Finally, the film’s most moving sections neither indicts nor questions, but mourns. Corpses lay unburied in mass graves and graveyards are filled with innumerable crosses. Still, the dead have not departed. The spectral and otherworldly are emphasized through narrated encounters with “restless ghosts”. A driver picks up passengers who are dripping wet, but they vanish into thin air as he turns to address them. Animals, too, respond to the spirits, as village dogs are unable to stop “howling” for periods of time. An image of two dogs in an urban landscape is accompanied by subtle sounds of barking in the distance, layered atop Arong’s voiceover narration. Though seemingly minor in detail, the intentional diegesis thrusts us further into the world of the image. The fog in photos, amplified by the images’ graininess, and the ominous sound of slow-dripping water, construct a Tacloban City haunted by the revenants of the deceased.
Furthermore, spliced between footage of the storm are children’s drawings of the typhoon. Rendered through this childlike lens, Yolanda’s aftermath becomes even more affective. In one sketch, strong winds blow through an already ruined town, populated by houses with torn roofs and countless fallen trees. Another drawing is littered with countless scribbles of the word “Bulig!” (help), yelled by stickmen being swept away by a massive, forceful current. A rising crescendo of flowing waters and torrential winds accompany these images, and the interplay of the aural and visual create a sense of situatedness. We are made privy to the irreversible trauma being inflicted, and the manifestations of horrors that the children have seen. This is Yolanda’s most lasting legacy: not its physical aftereffects, but its influence on the next generation’s psyche.

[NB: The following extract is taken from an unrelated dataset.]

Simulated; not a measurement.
{"formula": "K2Mn3(SO4)3(OH)2·2H2O", "space_group": "Cmc2_1", "property": "electric field gradients and quadrupole couplings", "method": {"name": "r²SCAN+U (U = 1.7 eV on Mn)", "program": "dft", "known_error": "In our tests on 74 crystals, none a known magnet or with a U, 83 quadrupole couplings lay typically 10% from the measured ones, but small ones can be far off, and in four salts with nearly degenerate d orbitals Fe's Mössbauer splittings were mostly 1.6 to 3 times too large."}, "notes": ["The gradients are for atoms at rest. Vzz is the tensor's principal value of largest size. A coupling is the size of eQVzz/h, for the isotope's tabulated quadrupole moment Q (Stone, IAEA, INDC(NDS)-0833, 2021). A site's number counts its element's sites in the structure's order.", "The gradients are those of the magnetic state, whose order, uneven filling of the orbitals or slight distortion can give a site a gradient or an asymmetry that the structure's symmetry forbids. Where it makes a site's atoms differ, the largest is given. An NQR line leaves out the hyperfine field of that order, which would split it.", "Our tests had no ²H. Where water or a CH₃, NH₃ or NH₄ group turns, a measured coupling is an average, and can be far smaller.", "The remaining notes are on the crystal's structure and ground state.", "In our tests on oxides of divalent Mn or Ni, the gap in r²SCAN with a U was mostly too narrow, by up to 1.8 eV.", "r²SCAN+U can choose the wrong magnetic order, or give one to a crystal that really has none."], "caution": "Some of these results are doubtful; see the notes after them.", "values": {"sites": {"K": {"Vzz_1e21_V_per_m2": 1.48, "asymmetry": 0.54, "isotope": "39K", "quadrupole_coupling_size_MHz": 2.16, "highest_NQR_line_MHz": 1.13}, "Mn1": {"Vzz_1e21_V_per_m2": -1.53, "asymmetry": 0.0, "Vzz_axis": "along b", "isotope": "55Mn", "quadrupole_coupling_size_MHz": 12.2, "highest_NQR_line_MHz": 3.66}, "Mn2": {"Vzz_1e21_V_per_m2": 2.04, "asymmetry": 0.48, "Vzz_axis": "at 77° to its shortest bond (to O)", "isotope": "55Mn", "quadrupole_coupling_size_MHz": 16.3, "highest_NQR_line_MHz": 4.68}, "H1": {"Vzz_1e21_V_per_m2": 4.07, "asymmetry": 0.03, "isotope": "2H", "quadrupole_coupling_size_MHz": 0.281, "highest_NQR_line_MHz": 0.213}, "H2": {"Vzz_1e21_V_per_m2": 4.37, "asymmetry": 0.03, "isotope": "2H", "quadrupole_coupling_size_MHz": 0.302, "highest_NQR_line_MHz": 0.229}, "H3": {"Vzz_1e21_V_per_m2": 3.85, "asymmetry": 0.11, "isotope": "2H", "quadrupole_coupling_size_MHz": 0.266, "highest_NQR_line_MHz": 0.207}, "H4": {"Vzz_1e21_V_per_m2": 3.1, "asymmetry": 0.14, "isotope": "2H", "quadrupole_coupling_size_MHz": 0.214, "highest_NQR_line_MHz": 0.168}, "S1": {"Vzz_1e21_V_per_m2": 0.58, "asymmetry": 0.42, "isotope": "33S", "quadrupole_coupling_size_MHz": 0.981, "highest_NQR_line_MHz": 0.505}, "S2": {"Vzz_1e21_V_per_m2": -0.94, "asymmetry": 0.6, "isotope": "33S", "quadrupole_coupling_size_MHz": 1.57, "highest_NQR_line_MHz": 0.831}, "O1": {"Vzz_1e21_V_per_m2": 13.0, "asymmetry": 0.25, "isotope": "17O", "quadrupole_coupling_size_MHz": 8.06, "highest_NQR_line_MHz": 2.39}, "O2": {"Vzz_1e21_V_per_m2": 13.5, "asymmetry": 0.11, "isotope": "17O", "quadrupole_coupling_size_MHz": 8.36, "highest_NQR_line_MHz": 2.5}, "O3": {"Vzz_1e21_V_per_m2": 11.2, "asymmetry": 0.24, "isotope": "17O", "quadrupole_coupling_size_MHz": 6.94, "highest_NQR_line_MHz": 2.06}, "O4": {"Vzz_1e21_V_per_m2": 11.8, "asymmetry": 0.11, "isotope": "17O", "quadrupole_coupling_size_MHz": 7.27, "highest_NQR_line_MHz": 2.18}, "O5": {"Vzz_1e21_V_per_m2": 13.2, "asymmetry": 0.14, "isotope": "17O", "quadrupole_coupling_size_MHz": 8.17, "highest_NQR_line_MHz": 2.44}, "O6": {"Vzz_1e21_V_per_m2": 13.4, "asymmetry": 0.13, "isotope": "17O", "quadrupole_coupling_size_MHz": 8.32, "highest_NQR_line_MHz": 2.49}, "O7": {"Vzz_1e21_V_per_m2": -13.0, "asymmetry": 0.84, "isotope": "17O", "quadrupole_coupling_size_MHz": 8.03, "highest_NQR_line_MHz": 2.18}, "O8": {"Vzz_1e21_V_per_m2": 13.8, "asymmetry": 0.04, "isotope": "17O", "quadrupole_coupling_size_MHz": 8.57, "highest_NQR_line_MHz": 2.57}, "O9": {"Vzz_1e21_V_per_m2": 13.6, "asymmetry": 0.19, "isotope": "17O", "quadrupole_coupling_size_MHz": 8.42, "highest_NQR_line_MHz": 2.51}, "O10": {"Vzz_1e21_V_per_m2": 13.1, "asymmetry": 0.1, "isotope": "17O", "quadrupole_coupling_size_MHz": 8.12, "highest_NQR_line_MHz": 2.43}}}, "structure": {"cell": {"a": 18.069, "b": 7.731, "c": 9.936}, "sites": [["K", "8b", 0.1924, 0.0452, 0], ["Mn", "4a", 0, 0.1949, 0.2662], ["Mn", "8b", 0.0888, 0.4643, 0.5504], ["H", "4a", 0, 0.1956, 0.5185], ["H", "4a", 0, 0.4748, 0.7653], ["H", "8b", 0.091, 0.1708, 0.7104], ["H", "8b", 0.17, 0.2538, 0.7166], ["S", "4a", 0, 0.1839, 0.9391], ["S", "8b", 0.1786, 0.3002, 0.276], ["O", "4a", 0, 0.0651, 0.056], ["O", "4a", 0, 0.0835, 0.8109], ["O", "4a", 0, 0.3023, 0.4672], ["O", "4a", 0, 0.4528, 0.1861], ["O", "8b", 0.0672, 0.2928, 0.9404], ["O", "8b", 0.1217, 0.1609, 0.2683], ["O", "8b", 0.1281, 0.2289, 0.6558], ["O", "8b", 0.1605, 0.4224, 0.385], ["O", "8b", 0.1818, 0.3922, 0.1446], ["O", "8b", 0.2508, 0.2199, 0.3051]], "relaxed_in": "r²SCAN+U (U = 1.7 eV on Mn)", "starting_structure": "a calculated one from the Materials Project"}, "ground_state": {"method": "r²SCAN+U", "program": "dft", "energy_above_hull_meV_per_atom": 0, "magnetic_order": "ferrimagnetic", "kind_of_order_is_decided_in_this_method": false}, "notes_on_the_results": {"notes": ["By Löwdin's projections, Mn1's d orbitals hold 5.20 electrons, and dxy + dx²−y² − (dxz + dyz)/2 − dz² is 0.00, with z along the axis of Vzz; Mn2's d orbitals hold 5.20 electrons, and dxy + dx²−y² − (dxz + dyz)/2 − dz² is +0.02, with z along the axis of Vzz. These counts move charge from anions to cations, so they compare only between sites with like neighbours, and to about 0.03 electron. A positive imbalance makes Vzz more positive, but uneven p orbitals, which aren't counted, often outweigh it.", "Where the asymmetry is near 1, Vzz's sign and axis say little.", "The remaining notes are on the crystal's structure and ground state.", "The magnetic order is undecided, since the lowest states are too close to rank with confidence.", "The gap depends on the order: in r²SCAN+U and on the same k-points, another state, with opposed spins and no net moment, has a gap that is 0.05 eV wider."]}, "run_times": {"this_property": ["r²SCAN+U single point with electric field gradients (60 atoms, 72 k-points, spin-polarised): 1.9 min on 16 vCPUs (AMD EPYC).", "r²SCAN+U single point (60 atoms, 72 k-points, spin-polarised): 3.3 min on 16 vCPUs (AMD EPYC).", "Together these used 83 vCPU-minutes."]}}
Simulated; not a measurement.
{"formula": "BaAu9Bi2", "space_group": "R-3m", "property": "orbital make-up of the electronic states", "method": {"name": "r²SCAN, with Löwdin's projections of the states", "program": "our DFT code", "known_error": "In our tests on 61 crystals, our DFT code and VASP agreed within 0.05 eV on a centre and 1 point on a share nine times in ten, but another choice of orbitals often changes a share by 10 to 60% of itself, and typically moves a centre by 0.1 eV, or by 0.3 for an early metal's d and 0.7 for a metal's p."}, "notes": ["Our DFT code projects the states on free atoms' orbitals, made orthogonal by Löwdin's method, and our own script averages over energy, so counts and shares are approximate.", "A shell's centre is the mean energy of the middle 80% of its filled states, over all its element's atoms, and its marks are the means around their 10% and 90% points. Its count includes its share of the bonds, so a formally empty shell has one too.", "Energies are from the Fermi level, and states are counted down to −12 eV, or −17 for Ba 5p, Bi 6s and Bi 6p. A shell may have gaps between its marks, so its centre is a mean and needn't be a level. Weight in a distant band can pull a mark far out, and the centre too.", "Densities of states are of both spins, and are converged to about 5%, except beside narrow peaks and in dips. Those at the Fermi level are averaged over about 0.1 eV, so beside a steep edge they take in its tail.", "The empty d shell of Ba is projected on for the shares, and not for the counts.", "The d shell of Ba is wide enough to take in part of the neighbours' states, so its weight at the Fermi level can be too high.", "These states are calculated without spin–orbit coupling, which would split Au 5d, Ba 5p and Bi 6p."], "caution": "Some of these results are doubtful; see the notes after them.", "structure": {"cell": {"a": 5.725, "c": 27.717}, "sites": [["Ba", "3a", 0, 0, 0], ["Au", "3b", 0, 0, 0.5], ["Au", "6c", 0, 0, 0.3335], ["Au", "18h", 0.1652, 0.8348, 0.2497], ["Bi", "6c", 0, 0, 0.1496]], "relaxed_in": "r²SCAN", "starting_structure": "a calculated one from the Alexandria database"}, "values": {"filled_shells": {"Ba 5p": {"electrons_per_atom": 6.0, "centre_eV": -13.7, "lower_mark_eV": -13.8, "upper_mark_eV": -13.0}, "Au 5d": {"electrons_per_atom": 9.8, "centre_eV": -4.38, "lower_mark_eV": -6.1, "upper_mark_eV": -2.7}, "Bi 6s": {"electrons_per_atom": 2.0, "centre_eV": -10.85, "lower_mark_eV": -12.4, "upper_mark_eV": -4.7}, "Bi 6p": {"electrons_per_atom": 3.3, "centre_eV": -3.04, "lower_mark_eV": -6.7, "upper_mark_eV": -0.5}}, "states_at_the_fermi_level_per_eV_per_atom": 0.34, "mean_states_per_eV_per_atom_in_ranges_from_the_fermi_level": {"−1.5 to 0 eV": 0.33, "−0.3 to 0 eV": 0.3, "0 to 0.3 eV": 0.3, "0 to 1.5 eV": 0.32}, "shares_at_the_fermi_level_percent": {"Bi 6p": 30, "Au 5d": 18, "Ba 5d": 11, "Bi 6s": 1, "the rest": 40}, "states_at_the_fermi_level_per_eV_per_atom_of_its_element": {"Ba 5d": 0.46, "Au 5d": 0.078, "Bi 6s": 0.029, "Bi 6p": 0.6}}, "ground_state": {"method": "r²SCAN", "program": "our DFT code", "energy_above_hull_meV_per_atom": 11, "magnetic_order": "none"}, "notes_on_the_results": {"notes": ["Within 1.5 eV of the Fermi level the density of states, per eV and atom and averaged over about 0.1 eV, is highest (0.56) at the lower end of that range. Within 1.5 eV of the Fermi level it is lowest (0.20) at +0.90 eV.", "The rest of the states lies in shells that aren't named, such as most elements' outer s, or in no orbital, as between the atoms. At the Fermi level it is so large that the named shells are a poor description. Most metals' empty p shells aren't projected on, so their neighbours' counts and shares take in part of that weight."]}, "run_times": {"this_property": ["Our DFT code, r²SCAN single point with density of states, 2 runs (12 atoms, 7×7×7 k-mesh, 14×14×14 k-mesh for the density of states): 36 to 45 s each on 16 vCPUs (AMD EPYC).", "Of these, the runs added for the analysis of the shells (methods run: r²SCAN) used 12 vCPU-minutes.", "Of these, the runs added for the analysis of the Fermi level (methods run: r²SCAN) used 9.6 vCPU-minutes.", "A calculation may also rest on runs that weren't added for it."]}}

Arong’s film renders the magnitude of pain, grief and suffering experienced by Yolanda’s victims. Through her meticulous curation of sound, the stills of Tacloban come alive, the loss is keenly felt, and the devastation is made intimate. Speaking of her own childhood, Arong says, “I grew up with stories of ghosts. Even where I live now, [others] say they can hear and feel the ghosts in our home”. To Calm the Pig Inside places the audience in this uncanny state of “hearing” and “feeling”, allowing for the stories of those departed to come through. In spite of their absence, their voices are heard, and it is in listening that we may begin to understand.